Hey guys, we just had a physics test and one exercise was the following:

The Earth pulls down on stuff with 9.81 N/kg.
How strong is this force on the moon?

Homework Statement

Radius of the Earth r_e = 6,370km
Ratio between r_e and r_m = 11:3
Ratio between m_e and m_m = 81:1

Homework Equations

Gravitation formula. F=\gamma*\frac{mM}{r^{2}}

The Attempt at a Solution

In the test I got the correct result ~1,622\frac{m}{s^{2}} but now I can't figure out how I did it.
This is my attempt:
http://imgur.com/4TfyD2G
My formula was basically this:
F=6.67\cdot10^{-11}\frac{Nm^{2}}{kg^{2}}\cdot\frac{1kg\cdot\frac{9.81N\cdot6.37\cdot10^{6}m}{6.67\cdot10^{-11}\frac{Nm^{2}}{kg^{2}}}:81}{(6.37\cdot10^{6}m\cdot\frac{11}{3})^{2}}

EDIT: Okay this is kind of illegible. This one is better: http://i.imgur.com/O6nEQyr.png

I first thought I was right but when i calculate the result its something like 2,72N instead of 1,622N.

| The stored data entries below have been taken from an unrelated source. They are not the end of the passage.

Compound & Space group & Method & Predicted bandgap [eV] \\
\hline
Ta$_{11}$Cd$_2$SO$_3$ & Amm2 & ML-r2SCAN & 0.00 \\
Mg$_2$TaO$_4$ & Pnnm & ML-r2SCAN & 0.99 \\
gadolinium niobate & I4$_1$/a & ML-r2SCAN & 4.39 \\
Ru14Os3Zn15 & P21/m & ML-r2SCAN & 0.00 \\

C5H4N2O5Pb (P21/c) by ML-HSE06 → predicted VBM–CBM gap 4.00 eV
monoclinic La<sub>14</sub>W<sub>5</sub>O<sub>36</sub> (C2) by ML-HSE06 → predicted VBM–CBM gap 4.48 eV
orthorhombic Er<sub>6</sub>CoTe<sub>2</sub> (Amm2) by ML-HSE06 (remark: 4f levels left out) → predicted VBM–CBM gap 0.00 eV
CsYZn2Cl8 (R-3) by ML-HSE06 → predicted VBM–CBM gap 5.91 eV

How can I get to the right solution?

 

[haruspex]

Please post your working. How else can we determine what you're doing wrong?

 

[Blacky372]

Oh sorry, the picture isn't loading.
I will try to fix that.

 

[tms]

My formula was basically this:
F=6.67\cdot10^{-11}\frac{Nm^{2}}{kg^{2}}\cdot\frac{1kg\cdot\frac{9.81N\cdot6.37\cdot10^{6}m}{6.67\cdot10^{-11}\frac{Nm^{2}}{kg^{2}}}:81}{(6.37\cdot10^{6}m\cdot\frac{11}{3})^{2}}

Generally it is better to solve problems symbolically, only plugging in the numbers at the very end. That is definitely true for this problem. Notice that two of the data you are given are ratios of the Earth and Moon radii and masses. That suggests that taking the ratio of the force on the Moon to the force on the Earth, $F_m/F_e$, is the most direct route to a solution. Do that symbolically and the problem becomes very simple.